A strand can be called a lightweight thread. In Ballerina a sequence of execution is called a Strand. A program starts with a default strand. Every time you create a new worker or make an async call, a new strand is getting created. In a the service mode each and every request is a new strand.
In a programing language like java, a java thread is mapped to an OS thread and it’s up to the OS to schedule those threads. But several ballerina strands can be run on the same OS thread. That’s why we call it a lightweight thread. This is more similar to the Go implementation.
Ballerina scheduler is responsible for executing the ballerina strands. The scheduler is where we have implemented the non-blocking architecture of ballerina. Scheduler has a fixed size thread pool. Since the ballerina scheduler is non-blocking we do not need something like a growing thread pool. Let’s see how that works.
In the scheduler, we have a set of threads that are ready to accept strands to be executed. Once a strand is submitted, one of these threads starts executing the strand. If a strand comes to a state where it is blocked to another strand (or an external library) the strand is yielded and the execution returns back to the scheduler. The thread gets released from the old strand and it will pick a new strand from the submitted runnable strands list. It is the duty of the strand that blocked the old strand to put it back to the runnable strand list when it is ready to continue. The structure of the strand makes sure that the strand will continue from where it got blocked.

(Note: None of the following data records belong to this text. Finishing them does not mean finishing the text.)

At the ML-r2SCAN with HSE06 band edges level, F on the O site (FO) in tetragonal SrMoO4 in I4_1/a (remark: further charges may be stable) shows a transition level above valence band (+1/0) of 3.77 eV. According to ML-HSE06, an O-site vacancy (VO) in monoclinic Pb3SiO5 in P2_1 (remark: further charges may be stable) has a transition level above valence band (+1/0) of 2.04 eV. At the ML-HSE06 level, Ca on the Na site (CaNa) in monoclinic Na3SbSe2S2 in C2 (remark: further charges may be stable) shows a transition level above valence band (+1/0) of 2.04 eV. According to ML-r2SCAN with HSE06 band edges, a N self-interstitial (N_i) in orthorhombic BiFeN2 in Pmc2_1 (remark: further charges may be stable) has a transition level above valence band (+1/0) of 0.82 eV. At the ML-HSE06 level, Si on the O site (SiO) in triclinic CrO3 in P-1 (remark: further charges may be stable) shows a transition level above valence band (+1/0) of 2.45 eV. At the ML-HSE06 level, As on Ge's site in GeSe2 in Fdd2 (remark: further charges may be stable) shows a transition level above valence band (+1/0) of 1.29 eV. According to ML-r2SCAN with HSE06 band edges, Pm on the Li site (PmLi) in orthorhombic LiInO2 in Fmmm (remark: further charges may be stable; 4f levels left out) has a transition level above valence band (+1/0) of 3.38 eV. At the ML-DD-RSH-CAM level, an I-site vacancy (VI) in orthorhombic Ba(OH)I in Pnma (remark: further charges may be stable) shows a transition level above valence band (+1/0) of 5.00 eV. At the ML-r2SCAN+rVV10 with HSE06 band edges level, a Se self-interstitial (Se_i) in monoclinic Cd3Te2Se in Cc (remark: further charges may be stable) shows a transition level above valence band (+1/0) of 0.22 eV. At the ML-HSE06 level, Br on Se's site in Na2Se in Fm-3m (remark: further charges may be stable) shows a transition level above valence band (+1/0) of 2.99 eV. According to ML-DD-RSH-CAM, a S-site vacancy (VS) in monoclinic Na2YScS4 in P2/m (remark: further charges may be stable) has a transition level above valence band (+1/0) of 3.13 eV. According to ML-DD-RSH-CAM, N on the O site (NO) in triclinic Sr4Hf3SnO12 in P-1 (remark: further charges may be stable) has a transition level above valence band (+1/0) of 2.43 eV. According to ML-r2SCAN with HSE06 band edges, N on O's site in CaO in Fm-3m (remark: further charges may be stable) has a transition level above valence band (+1/0) of 1.06 eV. At the ML-HSE06 level, a Cd self-interstitial (Cd_i) in tetragonal ordered Zn0.5Cd0.5Se in I-42d (remark: further charges may be stable) shows a transition level above valence band (+1/0) of 1.87 eV. At the ML-DD-RSH-CAM level, Zr on the Bi site (ZrBi) in monoclinic Bi2Se3 in C2/m (remark: further charges may be stable) shows a transition level above valence band (+1/0) of 0.80 eV. According to ML-DD-RSH-CAM, La on the As site (LaAs) in monoclinic NiB48As8 in Cm (remark: further charges may be stable) has a transition level above valence band (+1/0) of 0.65 eV. According to ML-HSE06, In on the Cd site (InCd) in hexagonal CdS in P6_3mc (remark: further charges may be stable) has a transition level above valence band (+1/0) of 2.18 eV. According to ML-r2SCAN with HSE06 band edges, Br on the O site (BrO) in monoclinic Li4PtGeO6 in C2 (remark: further charges may be stable) has a transition level above valence band (+1/0) of 2.72 eV. At the ML-HSE06 level, Al on Zn's site in ZnSO3·5H2O in P1 (remark: further charges may be stable) shows a transition level above valence band (+1/0) of 5.13 eV. At the ML-HSE06 level, F on O's site in La2MoO6 in P42/mnm (remark: further charges may be stable) shows a transition level above valence band (+1/0) of 2.73 eV. At the ML-r2SCAN with HSE06 band edges level, a Cd self-interstitial (Cd_i) in tetragonal C6H13CdNO9 in I-4m2 (remark: further charges may be stable) shows a transition level above valence band (+1/0) of 3.75 eV. According to ML-r2SCAN with HSE06 band edges, S on Zn's site in Zn4HgS5 in I4/mcm (remark: further charges may be stable) has a transition level above valence band (+1/0) of 0.65 eV. At the ML-HSE06 level, Cl on the O site (ClO) in cubic ordered Mg0.25Cd0.75O in P-43m (remark: further charges may be stable) shows a transition level above valence band (+1/0) of 1.79 eV. According to ML-r2SCAN with HSE06 band edges, O vacancy in Zn12W11TeO48 in C2 (remark: further charges may be stable) has a transition level above valence band (+1/0) of 2.90 eV. At the ML-r2SCAN+rVV10 with HSE06 band edges level, Te on Sb's site in SbO(AsO4) in P4/n (remark: further charges may be stable) shows a transition level above valence band (+1/0) of 3.19 eV. According to ML-HSE06, an O self-interstitial (O_i) in monoclinic Rb2MoO4 in C2/m (remark: further charges may be stable) has a transition level above valence band (+1/0) of 0.80 eV. According to ML-HSE06, antisite N on the Ge sublattice (NGe) in orthorhombic Ba2Ge5N8 in Pmn2_1 (remark: further charges may be stable) has a transition level above valence band (+1/0) of 1.37 eV. According to ML-r2SCAN with HSE06 band edges, Pm on the Ca site (PmCa) in rhombohedral CaMg(CO3)2 in R-3 (remark: further charges may be stable; 4f levels left out) has a transition level above valence band (+1/0) of 5.45 eV. According to ML-HSE06, antisite Fe on the Mg sublattice (FeMg) in monoclinic AgMgFeS3 in Cm (remark: further charges may be stable) has a transition level above valence band (+1/0) of 0.44 eV. At the ML-HSE06 level, a Se-site vacancy (VSe) in monoclinic CaMgSn2Se4 in P2/m (remark: further charges may be stable) shows a transition level above valence band (+1/0) of 0.39 eV. According to ML-HSE06, Sr on the Hg site (SrHg) in monoclinic Cu2HgGeTeS3 in Cm (remark: further charges may be stable) has a transition level above valence band (+1/0) of 0.01 eV. At the ML-r2SCAN with HSE06 band edges level, Sn on the Bi site (Sn_Bi) in orthorhombic Ca2BiVO6 in Cmc2_1 (remark: further charges may be stable) shows a transition level above valence band (+1/0) of 2.09 eV.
{"formula": "ZrTiSi2", "sg": "Immm", "case": "paired Ti-on-Si and Si-on-Ti antisites, charge: 0", "xc": "ML-r²SCAN", "formation energy of a pair of neighbouring anti-site defects [eV]": 3.3}
{"formula": "amorphous Sb38W12S50", "xc": "ML-r²SCAN+rVV10", "remark": "a learned potential made the glass", "ρ [g/cm^3]": 4.8}
{"formula": "Bi(0001)/NaTaO3(010) (orthorhombic perovskite type) interface", "xc": "ML-r²SCAN+rVV10", "remark": "this method failed a lab check", "ideal work of separation [J m⁻²]": 0.3}
{"formula": "Y7Mg6Ga6Ni6Pd3", "sg": "C2/m", "xc": "ML-r²SCAN", "heat of formation [eV atom⁻¹]": -0.6}
{"formula": "Ag2BiMg2GaTe2O12", "sg": "I41/acd", "xc": "ML-r²SCAN", "shear modulus of elasticity [GPa]": 52}
{"formula": "graphite contact to monolayer ZrS3", "xc": "ML-r²SCAN+rVV10", "energy per unit area to separate the interface into unrelaxed slabs [J m⁻²]": 0.3}
{"formula": "Si32Ge5Se50S13 glass", "xc": "an ML model of a learned potential", "ρ [g/cm^3]": 2.9}
{"formula": "MgCd2SiHgS6(010) slab", "sg": "P-1", "case": "from the bulk band edges", "xc": "ML-HSE06", "ionization energy [eV]": 7.0}
{"formula": "NaBa3IrO6", "sg": "R-3c", "xc": "ML-r²SCAN", "shear modulus of elasticity [GPa]": 45}
{"formula": "As49Si8Se43 glass", "xc": "ML-r²SCAN+D3", "remark": "a learned potential made the glass", "estimated bandgap without tail states [eV]": 1.7}
{"formula": "hexagonal HfB2(11-20)/tetragonal BaTiO3(110)", "xc": "ML-r²SCAN+rVV10", "remark": "this method failed a lab check", "ideal work of separation [J m⁻²]": 2.2}
{"formula": "GeO2", "sg": "Pbcn", "case": "H_i defect", "xc": "ML-HSE06", "remark": "further charges may be stable", "(+1/0) thermodynamic transition level above the valence band edge [eV]": 4.0}
{"formula": "amorphous Sn33Sb12S31Te24", "xc": "ML-HSE06", "remark": "a learned potential made the glass", "estimated bandgap without tail states [eV]": 1.6}
{"formula": "Sr7CuIr2Fe6O24", "sg": "Amm2", "xc": "ML-r²SCAN+U", "estimated electronic band gap [eV]": 0.0}
{"formula": "Zr9HfO20", "sg": "P1", "xc": "ML-r²SCAN+U and HSE06", "total (electronic + ionic) dielectric constant": 22}
{"formula": "Re(0001) on HfSiO4(101) (zircon structure)", "xc": "ML-r²SCAN+rVV10 with HSE06 band edges", "n-type SBH [eV]": 3.5}
{"formula": "Li6TiBi", "sg": "P4/mmm", "xc": "ML-r²SCAN+rVV10", "bulk elastic modulus [GPa]": 28}
{"formula": "SrCaP2", "sg": "P-62m", "case": "O_P defect", "xc": "ML-HSE06", "remark": "further charges may be stable", "(+1/0) thermodynamic transition level above the valence band edge [eV]": 0.1}
{"formula": "94.2ZnO-5.8In2O3 glass (mol%)", "xc": "ML-r²SCAN", "remark": "a learned potential made the glass", "static dielectric constant": 13}
{"formula": "hexagonal Mg(0001)/monoclinic ScNbO4(010)", "xc": "ML-r²SCAN+rVV10", "remark": "this method failed a lab check", "ideal work of separation [J m⁻²]": 0.8}
{"formula": "hexagonal LiO(11-20)/trigonal SnS2(0001)", "xc": "ML-r²SCAN+rVV10", "remark": "this method failed a lab check", "ideal work of separation [J m⁻²]": 0.4}
{"formula": "Mo", "case": "single nickel impurity atom", "xc": "ML-r²SCAN", "solution enthalpy referenced to the pure solute element [eV]": 0.9}
{"formula": "La2Ir3CuGe4", "sg": "P-4m2", "xc": "ML-r²SCAN", "free-carrier plasma frequency [eV]": 4.0}
{"formula": "Pm-3m SmRh(110) on P4/nmm LaSF(001)", "xc": "ML-r²SCAN+rVV10 with HSE06 band edges", "remark": "this method failed a lab check; 4f levels left out", "n-type SBH [eV]": -0.3}
{"formula": "Ca2N/SiGe(110) contact", "xc": "ML-r²SCAN with HSE06 band edges", "remark": "this method failed a lab check", "n-type SBH [eV]": 0.8}
{"formula": "Be4ThN4", "sg": "I4/m", "xc": "ML-r²SCAN", "electron effective mass m* [m_0]": 0.6}
{"formula": "Mg2SiTe4", "sg": "I-42m", "case": "temperature: 300", "xc": "ML-r²SCAN+rVV10", "isotopically pure average lattice thermal conductivity at room temperature (r2SCAN, BTE) [W/m·K]": 3}
{"formula": "Ba3Te4Bi4", "sg": "Immm", "xc": "ML-r²SCAN+rVV10", "estimated electronic band gap [eV]": 0.0}
{"formula": "MnScZrS3", "sg": "Cmcm", "xc": "ML-r²SCAN", "free-carrier plasma frequency [eV]": 2.5}
{"formula": "CaNbF6", "sg": "C2/m", "xc": "ML-r²SCAN", "ion-clamped dielectric constant": 2.1}
{"formula": "Sr2NbN3", "sg": "C2/c", "case": "C_N defect, in the growth that favours it most", "xc": "ML-r²SCAN with HSE06 band edges", "remark": "further charges may be stable", "defect formation energy E^f for a mid-gap Fermi level [eV]": 1.2}
{"formula": "RuB2/CdTe(001) contact", "xc": "ML-r²SCAN", "γ_int [J m⁻²]": 1.6}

With this non-blocking design, since the Ballerina itself reuses the blocking threads, the OS does not have to worry on recreating new threads and assigning tasks. We believe that this program level switching is more efficient than the OS level thread creations. Also, if the Ballerina program has a thread pool size equals to the number of cores, since the program does not create new threads there will be minimal context switching in the CPU.
Currently, the default thread pool size in Ballerina 1.0 is set to twice the number of cores available due to some other reasons. But this can be configured by setting the system variable “BALLERINA_MAX_POOL_SIZE”.
A ballerina program that is written without using any standard libraries will run 100% non-blocking. But Ballerina is a language for network distributed systems and a modern program cannot live without interacting with external parties. For that Ballerina has a set of standard libraries to be used for network interactions and other use cases.
Most of these libraries have their own thread pools and will not block the Ballerina scheduler threads. For instance, the HTTP standard library uses its own non-blocking thread pool. Ballerina scheduler couples well with this and delivers optimal performance with the thread pool size of the number of cores.
But, there are some libraries such as JDBC that are still blocking. Those libraries will not release the scheduler thread when it is blocked. For such cases, we need to set the Ballerina thread pool size to a larger number.
Anyway, this can be improved. One option is sharing the same Ballerina scheduler to the standard libraries as well. Any suggestions on this are welcome.
Please note that this post is based on Ballerina 1.0.
So it’s time for your ballet in the non-blocking style. Happy coding!